Sure, you're probably wondering how many posthumous "John Peel played this"-styled releases are going to hit the shelves in the near future, but this is likely to be the definitive one. Right Time, Wrong Speed reads like a who's who encyclopaedia of the most influential artists of the last thirty years, moving through the early developments of punk onto roots reggae and hip-hop before ending up at electro, goth and post-miserablist pop.
Admittedly, there's also a chance you might already own a fair few of these records in one form or another, but to hear these 38 songs all in one sitting, under the same roof, really is a pleasurable, occasionally educational, experience.

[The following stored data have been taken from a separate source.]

Calculated properties

Task: estimate the DFT (r2SCAN) result for IrRu5V4 (C2/m).
Answer: plasma frequency 3.26 eV, vF,rms 2.91 ×10⁵ m/s, ρλ 15.4 ×10⁻¹⁶ Ω m², minimum plasma frequency 2.32 eV, Drude plasma energy (maximum over directions) 3.73 eV and ρ × λ (best axis) 12.2 ×10⁻¹⁶ Ω m²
DFT results

With revTPSS, we obtain for MoWPt<sub>4</sub>Si<sub>6</sub> in Pm (remark: doubtful: it includes the strain energy of another functional's geometry) an E<sub>mix</sub> (ref. MoPt<sub>2</sub>Si<sub>3</sub> and WPt<sub>2</sub>Si<sub>3</sub>, both Pmc21) of -0.409 meV per atom.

{"formula": "LuCuO3", "sg": "Cmc2_1", "xc": "r2SCAN+U", "magnetization M [Bohr magnetons per atom]": 0.00}
{"formula": "ScBe4Al", "sg": "F-43m", "xc": "r2SCAN", "magnetization M [Bohr magnetons per atom]": 0.00}
{"formula": "CrRu4Ga3", "sg": "I4/mmm", "xc": "r2SCAN", "magnetization M [Bohr magnetons per atom]": 0.17}
{"formula": "Ag2CdGePo4", "sg": "I-4", "xc": "r2SCAN+rVV10", "magnetization M [Bohr magnetons per atom]": 0.00}
{"formula": "Bi3NiO6", "sg": "P-1", "xc": "r2SCAN+U+rVV10", "magnetization M [Bohr magnetons per atom]": 0.00}
{"formula": "IrO(OH)", "sg": "Pnma", "xc": "r2SCAN+rVV10", "magnetization M [Bohr magnetons per atom]": 0.00}
{"formula": "SrRu2Te5", "sg": "P2_1/c", "xc": "r2SCAN+rVV10", "magnetization M [Bohr magnetons per atom]": 0.00}
{"formula": "Mg4Ti3VN8", "sg": "R-3m", "xc": "PBEsol", "remark": "the magnetic order is undecided", "magnetization M [Bohr magnetons per atom]": 0.00}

r2SCAN+rVV10 predicts that a-SnAlOx (Sn:Al = 79:21) (remark: a learned potential made the glass) has a harmonic specific heat at 100 K of 0.158 J/(g K), a harmonic specific heat at 150 K of 0.244 J/(g K), a harmonic specific heat at 200 K of 0.313 J/(g K), a harmonic specific heat at 250 K of 0.367 J/(g K), a harmonic specific heat at 300 K of 0.407 J/(g K) and a harmonic specific heat at 400 K of 0.459 J/(g K).
r²SCAN predicts that W–Ta amorphous alloy (79 at.% W and 21 at.% Ta) (remark: a learned potential made the glass; some cells are partly ordered) has a harmonic specific heat at 500 K of 0.134 J/(g K) and a harmonic specific heat at 600 K of 0.135 J/(g K).
r2SCAN+rVV10 gives amorphous In71W16Zn13 oxide (remark: a learned potential made the glass) a harmonic specific heat at 100 K of 0.166 J/(g K), a harmonic specific heat at 150 K of 0.236 J/(g K), a harmonic specific heat at 200 K of 0.289 J/(g K), a harmonic specific heat at 250 K of 0.328 J/(g K), a harmonic specific heat at 300 K of 0.356 J/(g K) and a harmonic specific heat at 400 K of 0.391 J/(g K).
r2SCAN+rVV10 predicts that a-HfAlOx (Hf:Al = 78:22) (remark: a learned potential made the glass) has a harmonic specific heat at 500 K of 0.363 J/(g K) and a harmonic specific heat at 600 K of 0.377 J/(g K).
r2SCAN+rVV10 predicts that amorphous Mg38Al31Si20Na11 oxide (remark: a learned potential made the glass) has a harmonic specific heat at 100 K of 0.286 J/(g K), a harmonic specific heat at 150 K of 0.468 J/(g K), a harmonic specific heat at 200 K of 0.618 J/(g K), a harmonic specific heat at 250 K of 0.737 J/(g K), a harmonic specific heat at 300 K of 0.830 J/(g K) and a harmonic specific heat at 400 K of 0.959 J/(g K).
r2SCAN+rVV10 gives a-Ge–Sb–Se (21 at.% Ge, 25 at.% Sb and 54 at.% Se) (remark: a learned potential made the glass) a harmonic specific heat at 100 K of 0.207 J/(g K), a harmonic specific heat at 150 K of 0.241 J/(g K), a harmonic specific heat at 200 K of 0.257 J/(g K), a harmonic specific heat at 250 K of 0.266 J/(g K), a harmonic specific heat at 300 K of 0.270 J/(g K) and a harmonic specific heat at 400 K of 0.275 J/(g K).
r2SCAN+rVV10 gives a-Al-Mg-O-N (cation ratio Al:Mg = 53:47, N/(N+O) = 0.09) (remark: a learned potential made the glass) a harmonic specific heat at 500 K of 1.05 J/(g K) and a harmonic specific heat at 600 K of 1.10 J/(g K).
r²SCAN gives Co–Zr–Ta–Fe amorphous alloy (63 at.% Co, 14 at.% Zr, 12 at.% Ta and 11 at.% Fe) (remark: a learned potential made the glass; some cells are partly ordered) a harmonic specific heat at 100 K of 0.195 J/(g K), a harmonic specific heat at 150 K of 0.251 J/(g K), a harmonic specific heat at 200 K of 0.278 J/(g K), a harmonic specific heat at 250 K of 0.292 J/(g K), a harmonic specific heat at 300 K of 0.300 J/(g K) and a harmonic specific heat at 400 K of 0.308 J/(g K).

First-principles data

CuCoPu2O8 (No. 65) by HSE06 => calculated least direct gap 1.91 eV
DFT results

Crystal; Symmetry; System; Method; Remark; Result
BeZnTe₂; No. 115; under uniaxial strain of -1.6% in the [110] direction; TASK; -; calculated direct gap Eg,dir 3.224 eV
AgAlSiS4; I-4; -; SCAN; -; ΔHf -0.86 eV per atom
Ba₄MgAl; No. 123; -; GGA-PBEsol; without LO-TO splitting; highest optical phonon frequency at Γ 169 cm^-1
W3ZrTi2N6; P4/mmm; on the lattice of Hf3ZrTi2N6; r²SCAN; -; density of states within about 0.4 eV of the Fermi energy 0.570 states/eV per atom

## tetragonal AlInB₂Sb₄ (P-4m2), superlattice with 2/2 periodicity
PBE results
atomic volume: 25.2 Å³/atom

DFT results

compound, space group, case, functional, remark, result, measured
Ba2ZnO3 (barium zinc oxide), C2/c, "Ca_Ba (site 1 of 2), 1 of 8 replaced", DD-PBE0, -, calculated largest energy gap near the Fermi level 5.075 eV; calculated E_gap (HOMO-LUMO) 5.075 eV, -
In4GaTe4Se, Imm2, -, BEEF-vdW, doubtful: it includes the strain energy of another functional's geometry, formation energy from the elements -0.3 eV atom⁻¹, -
Cu2CdSnS4 (CCdTS), C2, -, DFT (LDA), -, calculated electronic band gap 0.0 eV, "Cu2CdSnS4 (tetragonal, I-42m): band gap 1.39 eV"
KZnP, P63/mmc, "Se substituting for P, 1 in 8", DFT-r2SCAN, -, cell length a 4.080 Å; c 10.23 Å; mean distance between the dopant and its 3 nearest neighbours 2.527 Å; change in average atomic volume 1.809 %, -
Ta-Mo compound TaMo8, I4/mmm, "(100) slab, 9.4-Å-thick slab", EAM (force field), -, surface energy 2.4 J/m2, -
Hf6CuTe2 (hafnium copper telluride), -, "thin film exposing the (10-10) face, ~13 Å thick, indexed on the ordered crystal's axes, outermost Hf replaced by Zr", DFT-PBEsol, -, mean nearest-neighbour distance 2.765 Å; vertical distance between the top and bottom atoms 11.23 Å; distance from a substituent to the closest unsubstituted atom of the slab 2.860 Å, -
MgCd6ZnSe8 (magnesium cadmium zinc selenide), P-42m, "Sb_Se (next to 3 Cd and 1 Mg), 1 of 16 replaced", r2SCAN+D4, -, calculated E_gap (HOMO-LUMO) 0.000 eV, -
Pd-Cu-In compound Pd3CuIn2, P4/mmm, "(110) slab, 4.6-Å-thick slab", DFT-r2SCAN, -, average DOS within approximately ±0.2 eV of the Fermi level 0.434 states/eV per atom, -
HfGe2BiO8(100), I-4m2, 6.8-Å-thick slab, HSEsol, doubtful, E_vac − EF 7.3 eV, -
Cu-Al compound Cu5Al2, R-3m, "(0001) slab, 14.3-Å-thick slab", r2SCAN+rVV10, doubtful: it includes the strain energy of another functional's geometry, surface energy 1.9 J/m2, -
Cu2AgTaSSe3, Cm, -, DFT-PBEsol, -, static k value 7, -
Ca2SnSe4, Pbam, "(010) surface, 17.5 Å film", HSEsol, -, calculated electronic band gap 1.1 eV, -
LaAgOSe, P4/nmm, "(101) surface, 11.2 Å film", TASK, -, EA 0.6 eV, -
CuFeCoGe2 (copper iron cobalt germanide), Pmma, -, DFT-PBEsol, -, V/N 12 Å3/atom, -
MgH4O2Br2, C2/m, "neutral Ar_i, 27 atoms per supercell", DFT-HSE06, -, calculated largest energy gap near the Fermi level 5.940 eV; calculated E_gap (HOMO-LUMO) 5.940 eV, -
BaRh2F12 (barium rhodium fluoride), P-1, "neutral V_F (site 5 of 6), 30 atoms per supercell", HSE06+D3(BJ), -, calculated E_gap (HOMO-LUMO) 0.971 eV; net spin magnetic moment per cell 7 μ_B; largest single-site spin moment (m_max) 1.128 μ_B, -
Sr2AlTaO6 (space group P4/mmm), +3.6% shear deformation between [001] and [100]
functional: PBE
ΔE vs. the undeformed cell: 5.477 meV/atom
stress in shear: 3.935 GPa

TiMo2C3 (space group P-6m2)
functional: SevenNet-l3i5 (machine-learned potential)
second-order elastic constant C44: 91.40 GPa
isotropic Poisson ratio (VRH): 0.333
longitudinal sound speed in the polycrystalline material: 8.243 km/s
S-wave velocity of the polycrystalline material: 4.121 km/s
θD from the mean sound velocity: 629.8 K

purple plague (AuAl2) (space group Fm-3m), +0.5% uniaxial strain along [111]
functional: r2SCAN
lowest ω_opt(Γ) (< 0 if imaginary): 228.1 cm^-1

Sr2ZrTiO6 (space group P4/mmm)
functional: PBEsol
V/N: 13 Å³ per atom

SiNi6Al (space group P4/mmm)
functional: PBE
D_calc: 7.644 g/cm^3
mean nearest-neighbour (NN) spacing: 2.474 Å
lattice constant a: 3.540 Å
length of lattice vector c: 7.060 Å
avg. NN distance at the Si site (12 neighbors): 2.477 Å

MnN2O6 (space group Pa-3), -2% [111] uniaxial strain
functional: PBEsol
lattice constant a: 7.623 Å
D_calc: 2.685 g/cm^3
mean nearest-neighbour (NN) spacing: 1.360 Å
minimum first-shell distance around N: 1.259 Å
first-shell N bond distance (max.): 1.260 Å
strain averaged over the two transverse directions: 0.576 %
measured: unstrained MnN2O6 (orthorhombic): density = 2.2 g/cm³ (298 K); unstrained MnN2O6 (Pa-3): a = 7.527 Å (diffraction)

LaPd2 (space group P6/mmm), under biaxial strain of +1% in the (0001) plane
functional: PBE
V/N: 23 Å³ per atom

V3CdN (space group Pm-3m)
functional: PBEsol
remark: doubtful
heat of formation: -0.5 eV atom⁻¹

Simulation summary

KCl(100)/SnTe(100), lattice match 2 by r2SCAN+rVV10 with HSE06 band edges -> VBO (KCl relative to SnTe) -3.59 eV, CBO (KCl relative to SnTe) 2.75 eV
R-3m NaScO2(10-14) on Fm-3m SrO(100) by r2SCAN+rVV10 with HSE06 band edges -> VBO (NaScO2 relative to SrO) -0.622 eV, CBO (NaScO2 relative to SrO) 0.391 eV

Q: What does r2SCAN on HSE06 geometries give for the complex formed by F on the O site and the O vacancy (F_O–V_O) in m-zirconium oxide (charge 0, spin 1/2, on the O site with 4 Zr at a mean 2.21 Å and the O site with 3 Zr at a mean 2.09 Å, about C1 symmetry, nucleus: Zr with 6 O at 2.04 to 2.31 Å, 3.33 Å from the atom with the most spin) (remark: not checked against measurements)?
A: The ⁹¹Zr quadrupole coupling constant CQ is -22.8 MHz.

Q: What does DD-PBE0 on HSE06 geometries give for the Zr vacancy (V_Zr) in hafnium zirconate (Pc, #7) (polar orthorhombic phase, Hf and Zr in alternate (001) planes, charge -3, spin 1/2, about C1 symmetry, nucleus: Zr with 7 O at 2.03 to 2.28 Å, 3.2 Å from the atom with the most spin) (remark: this charge is never the stable one)?
A: The ⁹¹Zr quadrupole coupling constant CQ is -20.1 MHz and the atomic spin population (Voronoi partitioning) is -0.003 electrons.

First-principles data

Formula  Space group  System  Method  Computed smallest direct gap [eV]  measured
rutile-type ZrO2  P42/mnm  +2.4% biaxial strain in the (001) plane  DFT-HSE06  5.203  unstrained ZrO2 (monoclinic, P21/c): smallest direct gap = 5.3 eV (electron energy loss spectroscopy)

Calculations on the (111) surface of FeNi3Si8 (Pm-3m) with r2SCAN meta-GGA (remark: on (111), O next to Si, H to Ni) yield a r2SCAN H2O(g) dissociative chemisorption barrier of 0.22 eV, a H2O dissociation barrier relative to the adsorbed molecule at the r2SCAN level of 0.47 eV and a r2SCAN transition-state energy for H2O dissociation of 0.22 eV.
Calculations on Mn9Ag2Al5 (P4mm) with r2SCAN meta-GGA (remark: the magnetic order is undecided) yield a maximum local magnetic moment of 3.88 Bohr magnetons, a volume magnetization μ_0M of 0.48 T and an abs(P(E_F)) of 15 %.
In experiments on OsSSb (arsenopyrite type, P21/c), the density is 10.35 g/cm³ (298 K, X-ray density). Calculations on OsSSb (P21, No. 4) with r2SCAN+rVV10 yield a density of 10.28 g/cm^3, a decomposition energy ΔE_d (compound minus competing phases) of 65 meV per atom and a cohesive energy E_c of 5.10 eV per atom.
With r2SCAN meta-GGA, we obtain for the (011) surface plane of C2HfTa2 (Immm, No. 71) a γ_surf of 2.8 J/m^2.
With r2SCAN+rVV10, we obtain for Mg3O12Si4 (Cc, No. 9) a net magnetic moment μ of 0.0 μB per atom.
Calculations on O4Pb2Th (I4/mmm, No. 139) with r2SCAN+U yield a formation energy per atom of -2.6 eV per atom.
Calculations on BeCdP8Zn2 (C2, No. 5) with r2SCAN+rVV10 yield a net magnetic moment μ of 0.0 μB per atom.
With r2SCAN meta-GGA, we obtain for the (10-11) surface plane of B8Ba24IrO24P7 (P-3m1, No. 164) (remark: may be polar) a γ_surf of 0.9 J/m^2.
Calculations on Be2CdS5Zn2 (P1, No. 1) with r2SCAN+rVV10 yield a formation energy per atom of -1.0 eV per atom.
With DFT (PBEsol), we obtain for La47MgNNi15 (Cm, No. 8) a density of 6.94 g/cm^3, a decomposition energy ΔE_d (compound minus competing phases) of 31 meV per atom and a N(E_F) of 1.14 per eV per atom.
With r2SCAN meta-GGA, we obtain for PtRhSi2 (P21/m, No. 11) an atomic volume of 14 Å3/atom.
Calculations on TaNi7P2 (I4/mmm) with r2SCAN meta-GGA yield a K_0 of 215 GPa.
Calculations on cubic pyrochlore Bi2O7Ti2 with r2SCAN+U yield a formation energy per atom of -2.4 eV per atom.
With r2SCAN meta-GGA, we obtain for Mg5PbPd5Rh (P4/nmm, No. 129) a density of 8.22 g/cm^3, a decomposition energy ΔE_d (compound minus competing phases) of 47 meV per atom, a cohesive energy E_c of 3.69 eV per atom and a N(E_F) of 0.49 per eV per atom.
In the lab, CaIn2S4 (spinel, Fd-3m) shows a density of 4.1 g/cm³. With r2SCAN+rVV10, we obtain for CaIn2S4 (Fddd, No. 70) a density of 3.91 g/cm^3, a decomposition energy ΔE_d (compound minus competing phases) of 32 meV per atom and a cohesive energy E_c of 4.06 eV per atom.
With r2SCAN meta-GGA, we obtain for LaTaNi2Si2 (P-3m1) a formation energy per atom of -0.7 eV per atom.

DFT results

crystal; symmetry; functional; real permittivity ε′ at 633 nm; ε_2 at 633 nm
Sr3Pd2Si4; C2/m, No. 12; DFT (r2SCAN); -0.44; 12
Mg4RhGe; C2/c; DFT (r2SCAN); -4.0; 23
Heusler LiAg2In; Fm-3m; DFT (r2SCAN); -13; 2.3
Na2Au; I4/mcm, No. 140; DFT (r2SCAN); -11; 3.2
YPd12Bi3; P4/mmm, No. 123; DFT (r2SCAN); -1.7; 33
Ag2InAl2; P4/mbm, No. 127; DFT (r2SCAN); -31; 31
Y2PtAu; P2_1/m, No. 11; DFT (r2SCAN); -6.1; 10
MgPdAl; Imma, No. 74; DFT (r2SCAN); -5.6; 19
Computed values

monoclinic ScLiAs2O7 (C2, monoclinic) | DFT-r2SCAN | density of states effective mass for electrons: 0.62 mₑ | effective density of states at the conduction band edge at room temperature: 1.2e+19 cm⁻³ | energy difference between the first and second conduction bands: 1.23 eV | effective mass of holes: 3.8 mₑ | mdh*: 4.6 mₑ | effective valence band density of states (300 K): 2.5e+20 cm⁻³
trigonal AlZn2Y3 (P-3m1, trigonal) | DFT-r2SCAN | net magnetization: 0.00 Bohr magnetons per atom
CaMg2Ga10 (Fmmm) | DFT-r2SCAN | number of 4s electrons per gallium atom in filled states: 1.3 | mean energy of the filled gallium 4s states measured from the Fermi level: -5.66 eV | number of 4p electrons per gallium atom in filled states: 2.1 | mean energy of the filled gallium 4p states measured from the Fermi level: -3.86 eV
orthorhombic ZnCaSrAsP (Cmc21, orthorhombic) | DFT-r2SCAN | me* along a: 0.17 mₑ | electron effective mass along the c axis: 0.72 mₑ | electron m* (∥ b): 1.1 mₑ
monoclinic Zn2La8Si (C2/m, monoclinic) | DFT-r2SCAN | B0: 35 GPa
orthorhombic Ag10Pd2Ba (Fmmm, orthorhombic) | DFT-r2SCAN | Ba 5d PDOS at EF (states/eV/Ba atom): 0.56 | Pd 4d PDOS at EF (states/eV/Pd atom): 0.29 | Ag 4d PDOS at EF (states/eV/Ag atom): 0.044
triclinic Zn2(HPO3)2·5H2O (P-1, triclinic) | DFT-r2SCAN | number of 2p electrons per oxygen atom in filled states: 5.1 | oxygen 2p band centre (filled states only, valence band top at zero): -3.15 eV
monoclinic (H3O)(H2)Cl·2H2O (Cc, monoclinic) | r2SCAN+rVV10 | mean atomic volume: 9.8 Å³/atom
rhombohedral PtCoN (R-3m, rhombohedral) | DFT-r2SCAN | NN N–N separation: 1.35 Å | minimum cobalt–nitrogen bond distance d_min: 1.84 Å | minimum cobalt–platinum bond distance d_min: 2.66 Å
orthorhombic TiFeRbS3 (Cmcm, orthorhombic) | DFT-r2SCAN | energy above the convex hull: 1 meV per atom | energy of cohesion: 4.47 eV atom⁻¹ | density: 3.66 g/cm^3
orthorhombic Rb2VO8P2 (Pnma, orthorhombic) | r2SCAN+U | μ_0M_s: 0.054 T
monoclinic ZnCaRbCl5 (C2/c, monoclinic) | r2SCAN+rVV10 | me*: 0.50 mₑ
monoclinic AuTlI3 (C2/m, monoclinic) | r2SCAN+rVV10 shifted to the HSE06 gap | index of refraction along b at a wavelength of 589 nm: 2.08 | n (λ = 589 nm, E at 6° to c): 2.19 | index of refraction at 589 nm approximately perpendicular to the bc-plane: 2.58
monoclinic Np3HgRb3S8 (C2/m, monoclinic) | r2SCAN+rVV10 | mean energy of the filled neptunium 5f states measured from the Fermi level: -1.15 eV | number of 3p electrons per sulfur atom in filled states: 4.7 | mean energy of the filled sulfur 3p states measured from the Fermi level: -2.80 eV
ScZrN (P3m1) | DFT-r2SCAN | number of 3d electrons per scandium atom in filled states: 1.7 | mean energy of the filled scandium 3d states measured from the Fermi level: -2.13 eV | number of 4d electrons per zirconium atom in filled states: 2.7 | mean energy of the filled zirconium 4d states measured from the Fermi level: -2.07 eV | number of 2p electrons per nitrogen atom in filled states: 4.1 | mean energy of the filled nitrogen 2p states measured from the Fermi level: -4.63 eV
ZnSc5Se4 (I4/m) | DFT-r2SCAN | R(450 nm): 35 % | R(550 nm): 41 % | R(633 nm): 46 % | R(650 nm): 47 %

Computed values

CHGNet 0.3.0 (machine-learned potential) run on CoEuO3 perovskite, (001) slab, 10.5 Å film finished: γ_surf = 0.55 J m-2
r²SCAN+SOC run on orthorhombic Pt5RhTa6 (Immm), (001) slab, 17.8 Å film (remark: doubtful: it includes the strain energy of another functional's geometry) finished: γ_surf = 2.77 J m-2
LDA run on tetragonal WNb2 (I4/mmm), (001) slab, 19.4 Å film (remark: doubtful: it includes the strain energy of another functional's geometry) finished: γ_surf = 2.93 J m-2
HISS run on Sc4GaGeC2 (P-6m2), (11-20) surface, 4.9 Å film (remark: doubtful: it includes the strain energy of another functional's geometry) finished: γ_surf = 1.63 J m-2
r2SCAN run on half-Heusler NiTiGe (F-43m), (110) slab, 11.9 Å film finished: γ_surf = 2.40 J m-2
rev-vdW-DF2 run on monoclinic Ge5S2Se2Te (Cm), (010) slab, 7.8 Å film finished: γ_surf = 0.41 J m-2
HSE06 run on rhombohedral ZrVCN (R-3m), (11-20) slab, 4.6 Å film (remark: doubtful: it includes the strain energy of another functional's geometry) finished: γ_surf = 2.67 J m-2
PET-OMat-S (machine-learned potential) run on tetragonal Co2CaSi2 (I4/mmm), (100) slab, 9.6 Å film finished: γ_surf = 1.72 J m-2
PBEsol run on vacancy-ordered double perovskite Rb2HfCl6 (Fm-3m), (111) surface, 11.7 Å film finished: γ_surf = 0.06 J m-2
HSE06 run on hexagonal MoSc6As2 (P-62m), (10-10) slab, 18.8 Å film (remark: doubtful: it includes the strain energy of another functional's geometry) finished: γ_surf = 1.02 J m-2
r2SCAN run on α-Po, (311) slab, 5.0 Å film finished: γ_surf = 0.30 J m-2
HSE06 run on tetragonal SnCu3 (I4/mmm), (100) slab, 9.6 Å film (remark: doubtful: it includes the strain energy of another functional's geometry) finished: γ_surf = 1.02 J m-2
PET-OMat-S (machine-learned potential) run on tetragonal W2V (I4/mmm), (001) slab, 18.5 Å film finished: γ_surf = 3.92 J m-2
optPBE-vdW run on tetragonal NbBa2O4 (I4/mmm), (001) slab, 19.8 Å film (remark: doubtful: it includes the strain energy of another functional's geometry) finished: γ_surf = 0.57 J m-2
rMS-RPBEl run on PtSbAs (P213), (001) surface, 15.6 Å film (remark: doubtful: it includes the strain energy of another functional's geometry) finished: γ_surf = 0.90 J m-2
HSEsol run on orthorhombic NbLaO4 (Cmc21), (010) slab, 14.6 Å film (remark: doubtful: it includes the strain energy of another functional's geometry) finished: γ_surf = 0.72 J m-2
PET-OMAD-S (machine-learned potential) run on trigonal Cu4Ca2SiGe (P-3m1), (10-10) slab, 10.6 Å film finished: γ_surf = 1.33 J m-2
r2SCAN run on tetragonal Cr2B (I4/mcm), (101) slab, 9.8 Å film finished: γ_surf = 3.68 J m-2
SOGGA run on orthorhombic InCuS2 (Pnma), (100) slab, 6.4 Å film (remark: doubtful: it includes the strain energy of another functional's geometry) finished: γ_surf = 0.44 J m-2
r2SCAN run on Fe8Al2Si (C2/m), (001) surface, 5.3 Å film (remark: doubtful: it includes the strain energy of another functional's geometry) finished: γ_surf = 2.18 J m-2
r²SCAN+D3(BJ)-ATM run on GaAl2As2Sb (Imm2), (010) surface, 12.4 Å film finished: γ_surf = 0.98 J m-2
r2SCAN run on cubic AlCoVTi (F-43m), (110) slab, 8.4 Å film (remark: doubtful) finished: γ_surf = 2.38 J m-2
r²SCAN+D3(BJ) run on monoclinic Al3Ga2As5 (Cm), (010) slab, 4.0 Å film finished: γ_surf = 0.77 J m-2
PBEsol run on tetragonal HgCu2SiS4 (I-42m), (100) slab, 10.8 Å film finished: γ_surf = 0.76 J m-2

Stand-out tracks are hard to pick out, as there are so many to choose from for different reasons, but the likes of The Cure's 'A Forest', The Jesus And Mary Chain's 'Just Like Honey' and Cocteau Twins' 'Musette And Drums' really do justify each of their creators' now legendary status. Elsewhere, it's difficult not to marvel at 'Birthday' by The Sugarcubes, if only because it highlights the fact that the band's main chanteuse hasn't recorded anything as dramatic or engaging since (contentious, that - Björk-loving sub-ed), while 'The Message' by Grandmaster Flash still sounds as fresh and vital today as it did back in 1982.
Of course, no celebration party for John Peel would be complete without his perennial favourites The Fall, and their 'Eat Y'Self Fitter' rant is as incandescent and barmy as anything Mark E Smith recorded before or after it.
Yep, this really is an awesome compilation, without a duff track in sight. It is worth every penny of the asking price, so what are you waiting for?